[WHAT THE TASK ASKS] Reading the data below, count the lines that carry the string "formation". Give nothing but the count.

[INPUT FOR THIS TASK]
____________

compound; symmetry; system; theory; remark; result; experiment
In3Al2BN6; P3m1, #156; -; HSE06@PBE; -; calculated band gap 1.65 eV; -
BaCaAsI; Pmm2, #25; -; HSE06; -; calculated band gap 1.24 eV; -
InAgO (indium silver oxide); P4/mmm, #123; -; GGA-PBE; -; volume 18.2 Å³/atom; -
InTe; Pnnm; -; GGA-PBEsol; without LO-TO splitting; highest zone-center phonon 163 cm-1; -
ThIn4C4 (thorium indium carbide); I4/m, #87; -; GGA-PBEsol; without LO-TO splitting; highest zone-center phonon 573 cm-1; -
SnO (tin monoxide); -; free-standing 2D crystal; GGA-PBEsol; -; ionization potential 5.51 eV; -
intermetallic Pt3Zn3Sn2; P-6m2, #187; +3% biaxial strain in the (0001) plane, other dimensions held; GGA-PBEsol; -; "mean distance to the nearest neighbour 2.711 Å; shortest distance from Sn to its first shell of neighbours 2.789 Å; longest distance from Sn to its first shell of neighbours 3.128 Å"; -
Ti5NbC3N3; Cm; -1.6% uniaxial strain along [100]; r²SCAN; -; "longest distance from C to its first shell of neighbours 2.173 Å; mean transverse strain 0.369 %"; -
NbS2 (niobium disulfide); -; free-standing 2D crystal; GGA-PBEsol; -; work function 6.09 eV; -
ordered BaSn0.5Ge0.5F6; C2/m, #12; -; PET-MAD-S 1.6 (machine-learned potential); -; formation energy -3.39 eV/atom; -
YScO3 (yttrium scandate); R32, #155; -; GGA-PBEsol; -; "lowest optical phonon at the zone centre (negative if imaginary) 165.2 cm⁻¹; mean electronic relative permittivity 4.525; long-wavelength refractive index (mean over directions) 2.127; birefringence (extraordinary less ordinary index) -0.069"; -
L10 NiPd; -; -; GGA-PBE; -; "density of states within about 0.2 eV of the Fermi level 1.671 states/eV per atom; mean Fermi velocity 2.715 10⁵ m/s; spin polarisation near the Fermi level -76.99 %; largest spin moment on one atom 0.774 μB"; -
Zr3MnO8 (zirconium manganese oxide); Fmm2, #42; -; r²SCAN; -; magnetic moment 0.00 μB/atom; -
CsLiMoS4 (cesium lithium molybdenum sulfide); F-43m, #216; -; GGA-PBEsol; -; volume 39.5 Å³/atom; -
IrCuAs2I2; P21/c; at 8 GPa; LDA; -; volume 19.3 Å³/atom; -
Nb2Zr2TiN5 (niobium zirconium titanium nitride); R-3m, #166; -; SCAN; doubtful: the k-mesh, or the interpolation on it, may be too coarse; density of states within about 0.2 eV of the Fermi level 0.350 states/eV per atom; -
rock salt quicklime; Fm-3m, #225; at 0.5 GPa; GGA-PBE; without LO-TO splitting; highest zone-center phonon 259 cm-1; CaO (Fm-3m) at ambient pressure: highest zone-centre phonon = 295 cm⁻¹ (infrared dielectric response)
fcc nickel; -; -; GGA-PBEsol; -; magnetic moment 0.61 μB/atom; saturation moment per atom = 0.62 μB (0 K)
ordered Ta0.5Nb0.5P2; Cm, #8; +1.5% uniaxial strain along [100]; GGA-PBE; -; "lattice constant a 9.033 Å; lattice constant b 3.283 Å; lattice constant c 7.549 Å; density 6.785 g/cm³; mean distance to the nearest neighbour 2.479 Å; shortest distance from Nb to its first shell of neighbours 2.581 Å"; -
YTaO4 (yttrium tantalate); P-4m2, #115; -; GGA-PBEsol; -; formation energy -3.36 eV/atom; YTaO4 (M' monoclinic, P2/c): formation enthalpy = -2067 kJ/mol, or -3.571 eV/atom (powder, 298 K, oxide melt solution calorimetry with literature oxide enthalpies)
ordered Mg0.5Hg0.5I2; P-4m2, #115; -; r²SCAN+rVV10; -; hole mass (harmonic mean over directions) 0.849 m_e; -
TiO2 (titanium dioxide); P3_221, #154; -; MACE-MPA-0 (machine-learned potential); without LO-TO splitting; highest zone-center phonon 922 cm-1; TiO2 (rutile, P42/mnm): highest zone-centre phonon = 826 cm⁻¹ (single crystal, B2g mode)
In2GaAsSb2; Pmn2_1, #31; +2.4% uniaxial strain along [100]; PET-OMat-S (machine-learned potential); -; volume 32.2 Å³/atom; -
CrNbO4 (chromium niobate); I-4m2, #119; -; revTPSS; -; magnetic moment 0.50 μB/atom; -
baddeleyite-type hafnia; -; -2% uniaxial strain along [001]; PET-MAD-S 1.6 (machine-learned potential); -; volume 11.4 Å³/atom; unstrained HfO2 (P21/c): volume = 11.53 Å³/atom (diffraction)
Al4P2AsSb; R3m; -; GGA-PBE; without LO-TO splitting; highest zone-center phonon 435 cm-1; -
HfZr2GeO8; C222, #21; -; HSE06; -; calculated smallest direct gap 5.394 eV; -
GeSi9; R3m; -; Tersoff (force field); -; "elastic constant C44 46.42 GPa; Poisson's ratio (Hill average) 0.267; Vickers hardness (empirical estimate) 7.952 GPa; longitudinal speed of sound in a polycrystal 7.883 km/s; transverse speed of sound in a polycrystal 4.445 km/s; elastic Debye temperature 539.9 K"; -
ordered Zr0.5Ti0.5Si2; Pmmn, #59; +2% biaxial strain in the (010) plane; LDA; -; "density of states within about 0.4 eV of the Fermi level 0.280 states/eV per atom; energy relative to the unstrained cell 9.455 meV/atom; mean in-plane stress, positive in tension 4.986 GPa"; -
Ta3CrO8 (tantalum chromium oxide); Immm, #71; -; r²SCAN; doubtful: it includes the strain energy of another functional's geometry; formation energy -2.85 eV/atom; -
MgLuIn3Zn3; P-4m2; -; PET-OMat-S (machine-learned potential); without LO-TO splitting; highest zone-center phonon 210 cm-1; -
MgNiTe4 (magnesium nickel telluride); P2_1/c, #14; -; GGA-PBEsol; -; volume 24.8 Å³/atom; -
Computed values

Be1 Ga2 Si3 Th2 (#194)
functional: r2SCAN meta-GGA
net moment: 0.00 μB per atom

F1 Mg1 O4 Si1 Y1 (#15)
functional: HSE06 hybrid DFT
calculated least direct gap: 7.20 eV

Bi1 Cs3 S4 (#62)
functional: r2SCAN+rVV10
volume: 36.6 Å³ per atom

Cd1 Ga35 N36 (#156)
functional: r2SCAN meta-GGA
bulk modulus: 193 GPa

Ga2 Ni7 O10 (#2)
functional: r2SCAN+U
density: 6.51 g/cm³

Ba4 K1 Mg4 Na7 O32 P8 (#1)
functional: r2SCAN meta-GGA
energy of formation: -2.79 eV per atom

Ba1 Ga1 Pt1 (#187)
functional: r2SCAN meta-GGA
net moment: 0.00 μB per atom

Sr4Bi2O (I4/mmm)
functional: G0W0@r2SCAN (with r2SCAN's spin-orbit coupling added)
calculated least direct gap by G0W0 with spin-orbit coupling: 1.52 eV
calculated excess of the least direct gap over the band gap by G0W0 with spin-orbit coupling: 0.10 eV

BiIn₃O₆ (R3)
functional: PBE
electron effective mass: 0.83 m_0

Al2AsSb (P3m1), on the lattice of Ga2AsSb
functional: SevenNet-0 (machine-learned potential)
minimum optical phonon frequency ω_min at the Γ point (imaginary modes negative): 66.29 cm^-1

In2GaAs3 (P3m1), P3m1 order with 33% unlike pairs
functional: PBE0
theoretical lowest direct bandgap: 0.373 eV

Pb₂Pt (P-3m1)
functional: PBE+D3(BJ)
volume: 25.8 Å3/atom

MgCrF4 (Cmmm)
functional: PBE
near-EF spin polarization: 100 %

GaN (P63/mmc)
functional: PET-OMAD-S (machine-learned potential)
incompressibility: 215 GPa
lab value: GaN (hexagonal, P63mc): bulk modulus = 188 GPa

ordered Ge₀.₉Si₀.₁ (R3m)
functional: PET-OMAD-S (machine-learned potential)
incompressibility: 67 GPa

BiSb₂ScTe₆, 2D sheet
functional: HSE06
remark: doubtful
ionisation energy: 5.10 eV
H$_{5}$LuNiSr in P2$_{1}$/m, #11 by DFT (r2SCAN) → formation energy -0.56 eV per atom
Pt$_{2}$Tc in P$\bar{3}$m1, #164 by optB86b-vdW → density 18.12 g/cm³, energy above competing phases 85 meV/atom, states at Fermi level 1.12 per eV per atom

Calculated properties

1. amorphous 2:2:1 indium-gallium-zinc oxide, In atom (bonded to 6 O; 3.20 Å from the defect) at interstitial H (charge +1; as a hydroxyl; nearest metals In at 2.6 Å, Ga at 2.6 Å, In at 2.7 Å, Ga at 2.7 Å and Ga at 3.0 Å): DFT-r2SCAN (remark: not checked against measurements; a learned potential made the glass; without the cell's charged background, about 0.2 eV higher per unit of positive charge; with the core hole its sign may differ) In 1s binding energy shift without final-state effects, relative to the In average in the defect-free film 0.16 eV, ΔEB(In 1s, initial state) with respect to the same site in the defect-free cell 0.21 eV
2. In2O3 (amorphous), In atom (neighbours O at 2.08, 2.09, 2.14, 2.18 and 2.20 Å; nearest metal In at 3.16 Å; 2.32 Å from the defect) at an O vacancy (charge +2; the missing O was bonded to 4 In; nearest metals In at 2.3 Å, In at 2.5 Å, In at 2.5 Å, In at 2.6 Å and In at 3.1 Å): DFT-r2SCAN (remark: not checked against measurements; a learned potential made the glass; without the cell's charged background, about 0.2 eV higher per unit of positive charge; with the core hole its sign may differ) In 1s binding energy shift without final-state effects, relative to the In average in the defect-free film 0.22 eV, ΔEB(In 1s, initial state) with respect to the same site in the defect-free cell 0.82 eV
3. InGaZnO4 (amorphous), In atom (bonded to 5 O; 2.75 Å from the defect) at interstitial H (charge -1; as H on metal; nearest metals In at 1.8 Å, Zn at 2.0 Å, In at 2.2 Å, In at 2.7 Å and Zn at 2.8 Å): DFT-r2SCAN (remark: not checked against measurements; a learned potential made the glass; usually not the lowest form at this charge; without the cell's charged background, about 0.2 eV higher per unit of positive charge; with the core hole its sign may differ) In 1s binding energy shift without final-state effects, relative to the In average in the defect-free film -0.15 eV, ΔEB(In 1s, initial state) with respect to the same site in the defect-free cell 0.05 eV
4. amorphous In-Ga-Zn oxide (In:Ga:Zn = 4:1:1), In atom (bonded to 6 O; 2.62 Å from the defect) at interstitial H (charge -1; as a hydroxyl; nearest metals Zn at 2.2 Å, In at 2.4 Å, In at 2.6 Å, Ga at 2.7 Å and Zn at 3.2 Å): DFT-r2SCAN (remark: not checked against measurements; a learned potential made the glass; the structure isn't a minimum in HSE06; metals trap two of the electrons, and in HSE06 such forms are almost never as stable as charge +1; includes a lasting rearrangement of the glass; without the cell's charged background, about 0.2 eV higher per unit of positive charge; with the core hole its sign may differ) In 1s binding energy shift without final-state effects, relative to the In average in the defect-free film 0.08 eV, ΔEB(In 1s, initial state) with respect to the same site in the defect-free cell 0.27 eV
5. amorphous In-Ga-Zn oxide (In:Ga:Zn = 3:1:2), In atom (with a share of the trapped electrons; neighbours O at 2.14, 2.15, 2.19, 2.25 and 2.41 Å; nearest metal In at 2.85 Å; 1.7 Å from the defect) at an O vacancy (charge 0; the missing O was bonded to 2 In, 1 Ga and 1 Zn; nearest metals In at 1.5 Å, In at 1.7 Å, Ga at 2.3 Å, Zn at 2.9 Å and Ga at 3.4 Å): DFT-r2SCAN (remark: not checked against measurements; a learned potential made the glass; includes a lasting rearrangement of the glass; with the core hole its sign may differ) In 1s binding energy shift without final-state effects, relative to the In average in the defect-free film 0.11 eV, ΔEB(In 1s, initial state) with respect to the same site in the defect-free cell 0.35 eV
6. amorphous 1:3:2 indium-gallium-zinc oxide, In atom (with a share of the trapped electrons; neighbours O at 2.05, 2.23, 2.37 and 2.63 Å; nearest metal In at 2.90 Å; 1.44 Å from the defect) at an O vacancy holding one H (charge -1; as H on metal; the missing O was bonded to 2 In and 1 Ga; nearest metals In at 1.4 Å, In at 1.8 Å, Ga at 2.3 Å, Zn at 3.4 Å and Zn at 3.4 Å): DFT-r2SCAN (remark: not checked against measurements; a learned potential made the glass; metals trap two of the electrons, and in HSE06 such forms are almost never as stable as charge +1; without the cell's charged background, about 0.2 eV higher per unit of positive charge; with the core hole its sign may differ) In 1s binding energy shift without final-state effects, relative to the In average in the defect-free film 0.23 eV, ΔEB(In 1s, initial state) with respect to the same site in the defect-free cell 0.31 eV
7. indium zinc oxide (amorphous, 5 In per 1 Zn), In atom (bonded to 5 O and 1 H; to 5 O without the defect; 2.06 Å from the defect) at an O vacancy holding two H (charge 0; as two H on metals; the missing O was bonded to 3 In; nearest metals In at 2.0 Å, In at 2.1 Å, In at 2.3 Å, In at 2.8 Å and In at 3.3 Å): DFT-r2SCAN (remark: not checked against measurements; a learned potential made the glass; with the core hole its sign may differ) In 1s binding energy shift without final-state effects, relative to the In average in the defect-free film 0.10 eV, ΔEB(In 1s, initial state) with respect to the same site in the defect-free cell -0.01 eV
8. amorphous In-Ga-Zn oxide (In:Ga:Zn = 1:1:4), In atom (bonded to 5 O; to 6 O without the defect; 3.83 Å from the defect) at an O vacancy holding two H (charge 0; as two H on metals; the missing O was bonded to 1 Ga and 2 Zn; nearest metals Zn at 1.8 Å, Zn at 1.9 Å, Ga at 2.4 Å, Zn at 3.3 Å and Ga at 3.3 Å): DFT-r2SCAN (remark: not checked against measurements; a learned potential made the glass; with the core hole its sign may differ) In 1s binding energy shift without final-state effects, relative to the In average in the defect-free film 0.08 eV, ΔEB(In 1s, initial state) with respect to the same site in the defect-free cell 0.08 eV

Calculated properties

At the r2SCAN level, Mn2Fe3 (Fmmm, orthorhombic) (P = 12 GPa) shows a calculated band gap of 0.00 eV. At the MS0 level, SrAg2GeS3Se (P1, triclinic) shows a calculated band gap of 0.73 eV. As measured, unstrained Pd (Fm-3m) has a band gap of 0 eV (a metal, no gap). According to rMS-RPBEl, palladium (Fm-3m, cubic) (+1.5% biaxial strain parallel to (111), zero out-of-plane strain) has a calculated band gap of 0.00 eV. At the DD-r2SCANH level, bismuth oxyselenide (I4/mmm, tetragonal) (P = 10 GPa) shows a calculated band gap of 1.25 eV. According to mBEEF, MoZn3 (Pmm2) (on the lattice of MoPd3) has a calculated band gap of 0.00 eV. According to RS-DDH, CsKTe (P42/mmc) has a calculated band gap of 3.17 eV. At the HSEsol level, BaSrAuO2I (C2/m) shows a calculated band gap of 3.37 eV. According to DD-RSH-CAM+SOC, LiSc2TaO6 (R3, rhombohedral) (+0.75% biaxial strain parallel to (0001)) has a calculated band gap of 7.48 eV. When InSe (ε and β) is measured, the band gap is 1.25 eV (298 K, direct, approximate). According to optB88-vdW, monoclinic InSe (C2/m) has a calculated band gap of 0.62 eV. At the HISS level, MgHf2Pd3 (P4/mmm) shows a calculated band gap of 0.00 eV. At the HSE12s level, Ti4CuAl3 (P4/mmm, tetragonal) shows a calculated band gap of 0.00 eV. At the PBEsol level, InGa3N2As2 (P3m1) shows a calculated band gap of 0.00 eV.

____________

[RESPONSE AREA] 5